In Madhuri Shekar's audible play turned movie Evil Eye, Usha Karti (Sarita Choudhury) had the purest intent of all, but even her attempt to protect her daughter almost ended up costing them both of their lives because of truths left untold. The most healthy parent-child relationships aren't immune to negative effects from a parent's love for their child. Sometimes as parents, we think keeping our children from the horrors we've faced ourselves will somehow keep them free of ever experiencing the same trauma. Usha's obsession with her daughter finding a suitable husband had more to do with her fear of her daughter ending up with someone who was just as violent as the ex who almost killed her when she was pregnant. It's understandably why Usha didn't want to share what happened to her with her daughter, and why she overcompensated with concern for her daughter's love life as though it would somehow prevent the same thing from happening again. It was still selfish in nature, but out of all the parents, the most redeemable. While you could never actually prepare for your abusive ex getting reincarnated as the man who gets engaged to your daughter, you could prepare her for the uglier sides of life by sharing your encounter with it.

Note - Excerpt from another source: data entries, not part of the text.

# Surrogate-model predictions for materials that may not exist (not first-principles results)

With ML-r²SCAN+rVV10, we obtain for 1L-HfSe2 contacted by Ni (111) a work of separation without relaxation of 1.13 J/m^2.
With ML-r²SCAN+rVV10, we obtain for 1L-MoSSe (S side down) contacted by TaC (100) a work of separation without relaxation of 0.82 J/m^2.
Calculations on monolayer SnS2 on Mg(0001) with ML-r²SCAN+rVV10 yield a work of separation without relaxation of 7.94 J/m^2.
Calculations on 1L-ZrNCl contacted by VSe2 with ML-r²SCAN+rVV10 yield a work of separation without relaxation of 0.24 J/m^2.
Calculations on monolayer GaS on WSi2(110) with ML-r²SCAN+rVV10 yield a work of separation without relaxation of 0.63 J/m^2.
Calculations on monolayer Sb2Te3 on Sc(10-10) with ML-r²SCAN+rVV10 yield a work of separation without relaxation of 5.07 J/m^2.
With ML-r²SCAN+rVV10, we obtain for 1L-GaSe contacted by V (110) a work of separation without relaxation of 3.68 J/m^2.
With ML-r²SCAN+rVV10, we obtain for 1L-TiS3 contacted by Re (0001) a work of separation without relaxation of 3.77 J/m^2.
With ML-r²SCAN+rVV10, we obtain for 1L-ZrNCl contacted by Ir (111) a work of separation without relaxation of 0.38 J/m^2.
Calculations on 1L-Bi2Te3 contacted by Pd (111) with ML-r²SCAN+rVV10 yield a work of separation without relaxation of 1.86 J/m^2.
With ML-r²SCAN+rVV10, we obtain for 1L-phosphorene contacted by Al (110) a work of separation without relaxation of 0.93 J/m^2.
Calculations on monolayer α-In2Se3 (octahedral In down) on IrTe2 with ML-r²SCAN+rVV10 yield a work of separation without relaxation of 0.33 J/m^2.
Calculations on 1L-HfSe2 contacted by Al (111) with ML-r²SCAN+rVV10 yield a work of separation without relaxation of 0.49 J/m^2.
With ML-r²SCAN+rVV10, we obtain for monolayer ZrSe2 on Ga(010) a work of separation without relaxation of 0.77 J/m^2.
With ML-r²SCAN+rVV10, we obtain for 1L-MoSSe (Se side down) contacted by Tl (0001) a work of separation without relaxation of 0.46 J/m^2.
Calculations on 1L-SnO contacted by graphite with ML-r²SCAN+rVV10 yield a work of separation without relaxation of 0.22 J/m^2.
With ML-r²SCAN+rVV10, we obtain for 1L-SnO contacted by Hf (10-10) a work of separation without relaxation of 2.34 J/m^2.
With ML-r²SCAN+rVV10, we obtain for 1L-SnS2 contacted by ZrC (100) a work of separation without relaxation of 0.92 J/m^2.
Calculations on monolayer HfS2 on Ag(111) with ML-r²SCAN+rVV10 yield a work of separation without relaxation of 0.74 J/m^2.
Calculations on 1L-h-BN contacted by 1T-TaS2 with ML-r²SCAN+rVV10 yield a work of separation without relaxation of 0.28 J/m^2.
Calculations on 1L-MoS2 contacted by TiSe2 with ML-r²SCAN+rVV10 yield a work of separation without relaxation of 0.28 J/m^2.
With ML-r²SCAN+rVV10, we obtain for 1L-α-In2Se3 (octahedral In down) contacted by In (101) a work of separation without relaxation of 0.54 J/m^2.
Calculations on 1L-ZrS3 contacted by Pb (110) with ML-r²SCAN+rVV10 yield a work of separation without relaxation of 0.41 J/m^2.
Calculations on 1L-PtSe2 contacted by AuAl2 (111) with ML-r²SCAN+rVV10 yield a work of separation without relaxation of 0.91 J/m^2.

Surrogate-model predictions for known or invented materials (not simulated directly):

tetragonal BaCa2ScZn [P4/mmm] by ML-r2SCAN → vl 3.8 km/s
triclinic SnBiFeS5 [P-1] by ML-r2SCAN → vl 3.0 km/s
hexagonal La5Ir19Ga12 [P-62m] by ML-r2SCAN → vl 4.6 km/s
ZrTiMo [Imma] by ML-r2SCAN → vl 5.2 km/s
tetragonal Sc2RhPtMg [P4/nmm] by ML-r2SCAN → vl 4.7 km/s
triclinic Ge4H10Cu2Mo2N2 [P-1] by ML-r2SCAN+rVV10 → vl 3.5 km/s
hexagonal LaPt3In2 [P6/mmm] by ML-r2SCAN → vl 4.0 km/s
Ba3Y6Zn4Ag3Pd [P4/mmm] by ML-r2SCAN → vl 3.4 km/s
cubic RuCrZnSn [F-43m] by ML-r2SCAN → vl 5.1 km/s
tetragonal SrCuP [P4/nmm] by ML-r2SCAN+rVV10 → vl 5.0 km/s
tetragonal Ni3Ir [P4/mmm] by ML-r2SCAN → vl 5.5 km/s
Ca7UPo7BrO23 [C2/c] by ML-r2SCAN+rVV10 → vl 4.1 km/s
monoclinic Ni7SnTa16O48 [C2/m] by ML-r2SCAN+U → vl 6.3 km/s
CaGa2 [P63/mmc] by ML-r2SCAN → vl 5.0 km/s
monoclinic La2Au2Zn15 [P2] by ML-r2SCAN → vl 4.1 km/s
orthorhombic EuHo2Te4 [Pnma] by ML-r2SCAN → vl 3.2 km/s
hexagonal La3Y3InGaN2 [P63/mmc] by ML-r2SCAN → vl 4.7 km/s
tetragonal Sc3CuO [P4/mmm] by ML-r2SCAN → vl 6.8 km/s
rhombohedral BaAl2Sb2O7 [R32] by ML-r2SCAN → vl 4.7 km/s
orthorhombic Cs2P2S6 [Immm] by ML-r2SCAN+rVV10 → vl 2.8 km/s
monoclinic CuGe2As5Se7S [Cc] by ML-r2SCAN+rVV10 → vl 2.9 km/s
hexagonal Zr5Al8Ru [P-62m] by ML-r2SCAN → vl 6.7 km/s
rhombohedral SrRaSe2 [R-3m] by ML-r2SCAN+rVV10 → vl 3.7 km/s
CaZr2Ga2 [P4/m] by ML-r2SCAN → vl 5.2 km/s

The parents across all three films were reluctant to accept their children being their own person capable of being and doing things well outside of what they could ever have imagined for them. It's sometimes a hard reality to come to terms with — because as much as you want to be responsible for all the good they do, you will also feel just as guilty when it comes to their failings. No matter how much you want to protect your child, you can only do so much, and sometimes going above and beyond can have some pretty terrifying repercussions.